Easy Leftover Roast Beef Stroganoff


It's a great idea to make enough Roast Beef for leftovers and this is one of my favourite ways to make a whole new meal.  

  • 3-4 cups slivered leftover roast beef
  • 2 tablespoons oil
  • 1 large onion
  • about 15 large button mushrooms
  • 2 tablespoons flour
  • 2 cups beef or mushroom broth
  • 1/3 cup red wine (optional)
  • 1/4 cup fresh or freeze dried chopped parsley
  • 1 teaspoon dried thyme
  • 1/2 teaspoon garlic powder
  • a few dashes cayenne pepper
  • 1 cup sour cream
  • salt and pepper to taste
  • wide or medium hot buttered noodles
  1. In a large saucepan, saute onion and mushrooms in oil over medium heat, stirring occasionally until veggies begin to caramelize.
  2. Add flour and stir to combine for a minute and then add mushroom or beef broth and red wine, stirring to create a sauce.  
  3. Add leftover roast beef and seasonings and simmer a few minutes to blend flavours.
  4. Add sour cream and season with salt and pepper to taste. Heat through.
  5.  Add a bit more broth if necessary to thin the sauce and bring to a simmer. 
  6. Serve over hot buttered noodles. 


Homemade Flour Tortillas


I had been told that tortillas were easy to make and now I know that they are. Fresh flour tortillas really taste better than store bought. These can be made in a cast iron or a nonstick frying pan.
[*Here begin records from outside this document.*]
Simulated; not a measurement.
{"formula": "RbAg3TiSe4", "space_group": "P-43m", "property": "relaxed structure and formation energy", "method": {"name": "r²SCAN+rVV10", "program": "dft"}, "notes": ["A learned potential took the relaxation's first steps, and DFT finished it. No distortion of lower symmetry was looked for, except any that an order of spins or orbitals brings, so the crystal may be unstable against one.", "The hull is built from a list of measured and predicted phases of these elements, in the same method. Most of those were relaxed by a learned potential and then loosely by DFT, which in a few left the potential's cell as it was.", "In our tests the cohesive energies of 22 transition metals missed by 0.4 eV per atom on average, and a compound carries its elements' errors in proportion.", "The formation energy is relative to bcc Rb, fcc Ag, ω-Ti (lower in r²SCAN+rVV10 than its usual form) and trigonal Se.", "Our list of phases has no other structure of this formula, so none was compared.", "r²SCAN+rVV10 puts Cu's and Ag's filled d levels too high, so such a compound's gap is typically 0.6 to 1.1 eV too narrow, and can close."], "structure": {"cell": {"a": 6.421}, "sites": [["Rb", "1a", 0, 0, 0], ["Ag", "3c", 0, 0.5, 0.5], ["Ti", "1b", 0.5, 0.5, 0.5], ["Se", "4e", 0.2837, 0.2837, 0.2837]], "relaxed_in": "r²SCAN+rVV10", "before_relaxation": {"source": "a calculated one, made by putting other elements into a structure from the Materials Project or the Crystallography Open Database and relaxing it with the learned potential PET-OMat", "space_group": "P-43m", "cell": {"a": 6.517}, "sites": [["Rb", "1a", 0, 0, 0], ["Ag", "3c", 0, 0.5, 0.5], ["Ti", "1b", 0.5, 0.5, 0.5], ["Se", "4e", 0.2851, 0.2851, 0.2851]]}}, "values": {"formation_energy_eV_per_atom": -0.738, "energy_above_hull_meV_per_atom": 56, "cohesive_energy_eV_per_atom": 3.63, "band_gap_eV": 1.46, "gap_is_direct": false, "least_direct_gap_eV": 1.97, "density_g_per_cm3": 4.85, "volume_Å3_per_atom": 29.42, "magnetic_order": "none", "dimensions_of_bonding": 3, "is_polar": false, "nearest_neighbours_Å": {"Ti–Se": 2.41, "Ag–Se": 2.68, "Rb–Se": 3.16}, "neighbours": {"Rb": "4 Se at 3.16 Å [RbSe₄ tetrahedron]", "Ag": "4 Se at 2.68 Å and 2 Ti at 3.21 Å [AgSe₄ tetrahedron, angles 94 to 118°]", "Ti": "4 Se at 2.41 Å and 6 Ag at 3.21 Å [TiSe₄ tetrahedron]", "Se": "1 Ti at 2.41 Å, 3 Ag at 2.68 Å and 1 Rb at 3.16 Å"}, "lowest_mixture_of_other_formulas": [{"formula": "Rb2Ag2TiSe4", "space_group": "C222", "share_of_atoms": 0.5, "formation_energy_eV_per_atom": -1.069, "structure_is_by_analogy": true}, {"formula": "Ag2Se", "space_group": "P2_12_12_1", "share_of_atoms": 0.333, "formation_energy_eV_per_atom": -0.125, "structure_is_from": "the Materials Project"}, {"formula": "TiSe2", "space_group": "P-3m1", "share_of_atoms": 0.167, "formation_energy_eV_per_atom": -1.304, "structure_is_from": "the Materials Project"}], "energy_above_that_mixture_meV_per_atom": 56}, "notes_on_the_results": {"notes": ["Through its 4 Se, Ag shares edges with 2 Ti, and corners with 8 Ag (Ag–Se–Ag 116°). Through its 4 Se, Ti shares edges with 6 Ag. That count leaves out Rb.", "No moments survive from a start with parallel spins.", "The band gap is indirect, from R to Γ. The least direct gap lies at a point near k = (0.5, 0.5, 0.08). Here k is in the reciprocal axes of the conventional cell."], "on_the_method": {"known_error": "On compounds with a large volume per atom in our tests, it missed measured formation enthalpies by 0.06 eV per atom and volumes by 1.7% on average. Its competing phases and elements may have used any of our builds. Put on one zero, their energies agreed within 0.13 meV per atom in nine of ten, but about one magnetic run in fifty ended in another state."}}, "run_times": {"relaxation_and_ground_state": ["r²SCAN+rVV10 single point, 2 runs (9 atoms): 10 s (128 k-points) and 13 s (32 k-points, spin-polarised) on 4 vCPUs (Intel Xeon).", "r²SCAN+rVV10 relaxation (9 atoms, 32 k-points, 4 steps): 12 s on 4 vCPUs (Intel Xeon).", "r²SCAN+rVV10 single point with band energies, 2 runs (9 atoms, 32 k-points): 14 s (bands at 19 k-points) and 15 s (bands at 8 k-points) on 4 vCPUs (Intel Xeon).", "Together these used 4.3 vCPU-minutes."]}}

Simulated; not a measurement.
{"formula": "Ba3ZnPu2O9", "space_group": "P-3m1", "property": "magnetic ordering temperature, exchange couplings and magnons", "method": {"name": "r²SCAN+U (U = 1 eV on Pu) fit to collinear orders' energies, with a classical Monte Carlo", "program": "The DFT code and UppASD 6.0.2", "known_error": "Our tests had too few crystals with such spins to give its error."}, "notes": ["The couplings are from the energies of collinear orders, with the relaxed crystal held. 13 runs were made, in cells of up to 30 atoms. The k-meshes have 18 to 36 points. The order's distortion, which is averaged out of the structure, is left out of these runs too. It lowers the calculated order, so the model can understate that order's stability and its ordering temperature.", "The Curie–Weiss temperature is much rougher than an ordering temperature, and can have the wrong sign where couplings compete.", "With the same couplings, quantum spins S would have mean-field and Curie–Weiss temperatures (S + 1)/S times as large as these classical ones.", "With a U the couplings and magnons may still be too strong. Classical spins order too low, which can hide that in the temperature.", "The remaining notes are on the crystal's structure and ground state.", "r²SCAN+U can choose the wrong magnetic order, or give one to a crystal that really has none."], "caution": "The crystal's structure or ground state is in some doubt; see the notes after the results.", "structure": {"cell": {"a": 5.996, "c": 7.41}, "sites": [["Ba", "1a", 0, 0, 0], ["Ba", "2d", "1/3", "2/3", 0.3491], ["Zn", "1b", 0, 0, 0.5], ["Pu", "2d", "1/3", "2/3", 0.8246], ["O", "3e", 0.5, 0, 0], ["O", "6i", 0.1673, 0.8327, 0.666]], "relaxed_in": "r²SCAN+U (U = 1 eV on Pu)", "starting_structure": "a calculated one from the Alexandria database"}, "values": {"neel_temperature_K": null}, "ground_state": {"method": "r²SCAN+U", "program": "dft", "energy_above_hull_meV_per_atom": 7, "magnetic_order": "antiferromagnetic"}, "notes_on_the_results": {"notes": ["Because of the f moments of Pu, none of the figures below is given as a value.", "They are fitted to E = −Σ J e·e over pairs of unit vectors, so a positive J favours parallel spins. There are 6 couplings, out to 8.4 Å, which take in those of longer bonds. Of the couplings, 2 are too small to tell from none, and taken as none. The fit misses the energies by 0.02 meV per spin, where those energies span 22 meV per spin. The spins are Pu 3.0 μB, by the orders' net moments. Spin–orbit coupling is left out, and the functional describes the f moments of Pu badly, so what follows may be far from the truth.", "The chief couplings in meV, each with the first atom's number of such neighbours and how their spins lie: Pu–Pu −6.89 (3 at 4.33 Å, opposed), −0.42 (3 at 5.93 Å, opposed), −0.20 (6 at 6.00 Å, parallel), −0.06 (3 at 8.43 Å, opposed).", "All of one atom's couplings add up to: Pu +20.9 meV. In such a sum each counts as positive where it favours this order. In the model, parallel spins lie 22 meV per spin above this order, with the structure held.", "In the model this order is stable against every small turn, so no spiral, canting or other order lies lower.", "In a classical Monte Carlo (UppASD) it orders at 44 K, against 81 K in mean field. The Curie–Weiss temperature is −90 K for these classical spins.", "Magnons, by UppASD's linear spin-wave theory without anisotropy: their band is 14 meV wide, and long waves travel at 5.1 km/s in the fastest direction and 4.1 in the slowest.", "The remaining notes are on the crystal's structure and ground state.", "The ground state's moments on plutonium are the spins alone, without the orbital moments that spin–orbit coupling brings. The real moments on plutonium, and their order, may be quite different, or they may vanish.", "An order of the f orbitals shifts atoms by up to 0.10 Å, which is averaged out in the structure that is given."]}, "run_times": {"this_property": ["r²SCAN+U single point, 6 runs (36 k-points, spin-polarised): from 78 s (15 atoms) to 7.8 min (30 atoms) on 4 vCPUs (Intel Xeon), summing to 22 min.", "r²SCAN+U single point, 7 runs (30 atoms, spin-polarised): from 44 s to 2.5 min (both of those: 18 k-points) on 16 vCPUs, summing to 11 min.", "UppASD, classical Heisenberg Monte Carlo temperature scan with the model's ground state and spin waves (2 spins and 15 couplings per cell, supercells of some thousands of spins): 25 s on 16 vCPUs (AMD EPYC).", "Together these used 4.5 vCPU-hours."]}}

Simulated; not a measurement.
{"formula": "Rb3NaBe2F8", "space_group": "P-3m1", "property": "large polarons", "method": {"name": "r²SCAN, by Fröhlich's model and Feynman's solution of it, from the band masses, the Born charges and the vibrations at Γ", "program": "dft", "known_error": "In our tests on six simple semiconductors and halides, the electrons' coupling lay within 20% of the value that follows from measurements in five (listed by Devreese, arXiv:cond-mat/0004497) and was half of it in CuCl (whose measured phonon we took from memory), and holes, edges of d or f bands and compounds of Pb, Bi or Po weren't tested."}, "notes": ["Masses are in electron masses, at the polar phonons' energy from each band edge, and α is the Fröhlich coupling. The model leaves out short-range forces, which can trap a carrier whatever its α.", "The remaining notes are on the crystal's structure and ground state.", "The gap of a halide in r²SCAN is typically 25 to 35% too narrow, by our tests."], "caution": "Some of these results are doubtful; see the notes after them.", "values": {"electron_frohlich_coupling": null, "electron_polaron_binding_meV": null, "electron_polaron_mass_m_e": null, "hole_frohlich_coupling": null, "hole_polaron_binding_meV": null, "hole_polaron_mass_m_e": null, "mean_longitudinal_polar_phonon_meV": null}, "structure": {"cell": {"a": 5.722, "c": 7.452}, "sites": [["Rb", "1a", 0, 0, 0], ["Rb", "2d", "1/3", "2/3", 0.3232], ["Na", "1b", 0, 0, 0.5], ["Be", "2d", "1/3", "2/3", 0.7585], ["F", "2d", "1/3", "2/3", 0.9617], ["F", "6i", 0.1857, 0.8143, 0.6816]], "relaxed_in": "r²SCAN", "starting_structure": "a measured one from the Crystallography Open Database"}, "ground_state": {"method": "r²SCAN", "program": "dft", "energy_above_hull_meV_per_atom": 0, "magnetic_order": "none"}, "notes_on_the_results": {"notes": ["A polar vibration is so soft that the coupling depends on small errors in the forces. The lowest polar one lies at 27 cm⁻¹, and its kinetic energy is 51% Rb and 47% F. Adding (2.5 meV)² to the square of each vibration's energy changes the coupling by more than our limit of 8%.", "ε∞ is 1.96 and ε₀ is too large to be sure of, and 1/ε∞ − 1/ε₀, as a mean over directions, is 0.418. The longitudinal polar modes that screen most lie between 5 and 103 meV. One mean stands for them only roughly. Of all this, only ε∞ counts as a value.", "Electrons, at Γ: the conductivity mass is 0.52, and α uses ⟨√m⟩² = 0.52. Summed over the polar modes, α is 8.38, and with a mean phonon of 23 meV the length √(ħ/2mω) is 17.8 Å. The polaron is bound by 239 meV, and its mass is 22. The polaron's binding and mass are unsure, since so strongly coupled a carrier may well trap itself and hop, which a large polaron's model doesn't describe. None of these numbers for the electrons counts as a value, since they rest on that soft vibration.", "Holes, at K: the conductivity mass is 6.7, and α uses ⟨√m⟩² = 7.5. Summed over the polar modes, α is 32.47, and with a mean phonon of 23 meV the length √(ħ/2mω) is 4.7 Å. The polaron is bound by 2610 meV, and its mass is 230000. With the band's anisotropy, the coupling is taken to add to the polaron's mass as α = 36.40 would in a round band. By direction and band, the masses run from about 3.5 to 12 or more, so one mass stands for them only roughly. The polaron's binding and mass are unsure, since so strongly coupled a carrier may well trap itself and hop, which a large polaron's model doesn't describe. At 0.84 Å⁻¹ from this edge the band is still within 0.04 eV of it, where even the heaviest fitted mass would put it 0.22 eV away. So the band is flatter along that way than the model takes it to be, or has another valley there, and these carriers' values are rough. None of these numbers for the holes counts as a value, since they rest on that soft vibration."]}, "run_times": {"this_property": ["r²SCAN DFPT Γ-point phonons, permittivity and Born charges with their ground state (14 atoms, 48 k-points, further k-points of its own for the field's response): 15 s on 16 vCPUs (AMD EPYC).", "r²SCAN single point with band energies, 2 runs (14 atoms, 48 k-points): 17 s (bands at 56 k-points) and 18 s (bands at 70 k-points) on 4 vCPUs (AMD EPYC).", "Together these used 6.3 vCPU-minutes."]}}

I used my trusty old cast iron frying pan and the tortillas turned out great.

Ingredients:
  • 2 cups flour
  • 1/2 teaspoon baking powder
  • 3/4 teaspoon salt
  • 1/4 cup vegetable shortening
  • 2/3 cup hot water
Method:
  1. Whisk together flour, baking powder, and salt.
  2. Cut in shortening until crumbly.
  3. Pour in hot water, a little at a time, mixing with a fork until dough comes together.
  4. Place dough on lightly floured surface and knead a few minutes until smooth.
  5. Cover and let rest 45 minutes.
  6. Divide dough into 8 pieces and roll each piece into a ball, cover balls with plastic wrap. 
  7. With a rolling pin, roll each ball into a 6 to 7 inch circle, don't worry they don't have to be perfect circles. Cook one tortilla while you roll out the next one. 
  8. Preheat your pan on medium heat. Do not add oil.
  9. Place tortilla in hot pan and cook until small bubbles appear before flipping to the other side, cook approximately one minute on each side.   
  10. Stack cooked tortillas and cover with a tea towel till all are cooked.
  11. Now they are ready for your favorite recipe.  Can be frozen for future use.

Citrus Lime Punch



A perfect mix of sweet and tangy make a refreshing punch. Pretty for Easter or spring showers.

  • 2 295ml cans Five Alive frozen juice (Passionate Peach Citrus flavour)
  • 6 cups pineapple juice
  • 2 295ml cans frozen Limeade
  • 3 cans (using one of the frozen juice cans for the measurement) cold water
  • 1 1 litre bottle sprite (regular or Citrus Sprite)
  • 6 cups ice cubes
  • frozen berries and citrus slices (optional)
**Do not add the water that the cans of juice called for, only the water listed in the recipe. I never find it too sweet, but if you do, add more ice an extra can of cold water**
  1. Add all juice and water into a punch bowl. Stir until frozen juice has broken up well and is incorporated into the pineapple juice and water. 
  2. Add ice cubes and stir the punch for a few minutes to combine and cool off well.
  3. Add Sprite and serve. Garnish as desired.